[Biopython] Trimming adaptors sequences

Brad Chapman chapmanb at 50mail.com
Mon Aug 10 13:16:50 UTC 2009


Hi Peter;

> Brad's got an interesting blog post up on using Biopython for trimming
> adaptors for next gen sequencing reads, using Bio.pairwise2 for
> pairwise alignments between the adaptor and the reads:
> 
> http://bcbio.wordpress.com/2009/08/09/trimming-adaptors-from-short-read-sequences/
> 
> The basic idea is similar to what Giles Weaver was describing last
> month, although Giles was using EMBOSS needle to do a global pairwise
> alignment via BioPerl:
> http://lists.open-bio.org/pipermail/biopython/2009-July/005338.html

Yes, same idea.
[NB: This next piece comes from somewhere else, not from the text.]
(mostly p) and 7% on Ge3 (mostly p), and 10% on the half of the atoms that is furthest from the defect.", "bonds_and_near_distances_that_change_most_Å_from_0_to_-1": ["Si3–Ge3 2.375 → 2.330", "Ge1–Si2 2.375 → 2.330", "Ge3–Pd1 2.417 → 2.375", "Ge1–Pd1 2.416 → 2.375", "Ge2–Si4 2.375 → 2.416", "Si1–Ge3 2.457 → 2.415"], "columns": "atom | place at x = 0, in Å from the defect's middle | move to x = 1, in Å | moments at x = 0 and 1, in μB", "nearest_atoms": ["Pd1 | 0.00 0.00 0.00 | 0.00 0.00 -0.22 | 0.00 0.23", "Ge1 | 1.31 1.54 -1.31 | 0.20 -0.03 0.07 | 0.00 0.01", "Ge2 | 1.31 -1.54 1.32 | 0.04 0.19 -0.05 | 0.00 0.13", "Ge3 | -1.32 -1.54 -1.31 | -0.20 0.03 0.06 | 0.00 0.01", "Ge4 | -1.32 1.54 1.31 | -0.04 -0.19 -0.05 | 0.00 0.13", "Si1 | -2.68 -0.03 -2.68 | -0.08 -0.02 -0.03 | 0.00 0.01", "Si2 | 2.79 2.84 0.02 | 0.10 0.05 0.00 | 0.00 0.00", "Si3 | -2.79 -2.84 0.02 | -0.10 -0.05 0.00 | 0.00 0.00", "Si4 | -0.02 -2.84 2.79 | 0.02 0.10 -0.08 | 0.00 0.01"]}, "curves_in_HSE06": {"columns": "x | Q in u½Å | the cell's energy in eV above its own minimum, of Pd_Si(0) | of Pd_Si(-1). Brackets mark a point that the curve leaves out, as one charge's electrons are changing their state there or before it, and a dash one that wasn't obtained.", "points": ["-2.30 | -12.08 | 2.591 | –", "-1.71 | -8.97 | 1.402 | –", "-1.15 | -6.06 | 0.617 | –", "-0.66 | -3.44 | 0.188 | (0.322)", "0.00 | 0.00 | 0.000 | 0.143", "0.25 | 1.31 | 0.021 | 0.072", "0.50 | 2.62 | 0.073 | 0.034", "0.75 | 3.94 | 0.135 | 0.011", "1.00 | 5.25 | 0.160 | 0.000", "1.96 | 10.31 | 0.374 | 0.348", "2.24 | 11.78 | 0.600 | 0.606", "2.83 | 14.88 | (1.343) | 1.400", "3.46 | 18.14 | (2.501) | 2.587"]}, "host_crystal": {"primitive_cell_Å": ["2.7734 -2.7734 0.0000", "-2.7734 0.0000 -2.7734", "2.7734 2.7734 0.0000"], "supercell_matrix": [[3, 6, 3], [3, 0, 3], [3, 0, -3]], "nearest_image_Å": 16.6, "means_over_directions_in_HSE06": {"optical_permittivity": 12.37, "static_permittivity": 12.4}, "masses_of_one_band_and_valley_in_HSE06": {"electron": {"density_of_states": 0.33, "harmonic_mean": 0.26}, "hole": {"density_of_states": 0.46, "harmonic_mean": 0.16}}}, "notes_on_the_results": {"notes_with_values_in_HSE06_unless_they_name_another_method": ["The search for starts, in HSE06 or r²SCAN, met a state a little under its own lowest Pd_Si(0), at this charge or another, in which the host had rearranged further or another defect had formed. That state wasn't taken as a start.", "In the search for starts Pd_Si(0) had another spin within 0.1 eV, so its spin is undecided.", "The search's lowest Pd_Si(-1) in HSE06 had three unpaired electrons. A distorted one with a single unpaired electron was chosen by hand instead, as the likelier real state.", "In HSE06, DD-r²SCAN and HISS the level stops moving along the line before it reaches the valence band. An excited state, which an extended curve may follow, or other motions could still take it there, so this doesn't show that holes are captured slowly.", "In DD-r²SCAN, HISS and r²SCAN the carrier changes its orbital on the defect between the minima. The curves keep to one orbital, so barriers beyond that change are less sure.", "In HISS the level stops moving along the line before it reaches the conduction band. An excited state, which an extended curve may follow, or other motions could still take it there, so this doesn't show that electrons are captured slowly.", "In r²SCAN the range of the electron's barrier includes an extension from a point at which two orbitals seem to mix, which tends to be too high."]}, "run_times": ["HSE06 relaxation and search for lower electronic states in our DFT code, 3 runs (216 atoms): 45 to 71 s each on one H200.", "HSE06 in our DFT code: both charges' relaxations, the points of both curves, and the searches for lower electronic states (216 atoms): 373 s on one H200.", "HSE06 relaxation of the perfect supercell, and band edges in the primitive cell, in our DFT code (216 atoms): 20 s on one H200.", "HSE06 electron–phonon couplings with the band edges in our DFT code (216 atoms): 115 s on one H200.", "DD-r²SCAN in our DFT code: both charges' relaxations, the points of both curves, and the searches for lower electronic states (216 atoms): 554 s on one H200.", "DD-r²SCAN relaxation of the perfect supercell, and band edges in the primitive cell, in our DFT code (216 atoms): 28 s on one H200.", "HISS in our DFT code: both charges' relaxations, the points of both curves, and the searches for lower electronic states (216 atoms): 458 s on one H200.", "HISS relaxation of the perfect supercell, and band edges in the primitive cell, in our DFT code (216 atoms): 24 s on one H200.", "r²SCAN in our DFT code: both charges' relaxations, the points of both curves, and the searches for lower electronic states (216 atoms): 2,707 s on 32 vCPUs (AMD EPYC).", "r²SCAN relaxation of the perfect supercell, and band edges in the primitive cell, in our DFT code (216 atoms): 45 s on 32 vCPUs (AMD EPYC)."]}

When I started messing with this I was thinking I
could be tricky and get something that avoided doing alignments and
would be faster. Unfortunately I didn't have good luck with the pure
string based approaches.

> We already had a simple FASTQ "primer trimming" example in the
> tutorial, which I have just extended to add a more general FASTQ
> "adaptor trimming" example. For this I am deliberately only looking
> for exact matches. This is faster of course, but it also makes the
> example much more easily understood as well - something important for
> an introductory example.

Agreed. I like the examples and was thinking of this as an extension
of the exact matching approach. I am definitely happy to roll this
or some derivative of it into Biopython.

> A full cookbook example of how to use pairwise alignments would seem
> like a great idea for a cookbook entry on the wiki. It would be
> interesting to see which is faster - using EMBOSS needle/water or
> Bio.pairwise2. Both are written in C, but using EMBOSS we'd have the
> overhead of parsing the output file.

In terms of speed, I was thinking of this as a good target
for parallelization using the multiprocessing library
(http://docs.python.org/library/multiprocessing.html) but didn't have
time yet to look into that.

> Brad - why are you using a local alignment and not a global alignment?
> Shouldn't we be looking for the entire adaptor sequence? It looks like
> you don't consider the the unaligned parts of the adaptor when you
> count the mismatches - is this a bug? 

Good call -- this should consider the number of matches in the
aligning region to the full adaptor to see if we've got it. This is
fixed in the GitHub version now. Thanks for pointing it out.

> I wonder if it would be simpler (and faster) to take a score based threshold.

Maybe, but I find comfort in being able to describe the algorithms simply: any 
matches to the adaptor with 2 or less errors. I'd imagine most of
the time is being taken up doing the actual alignment work.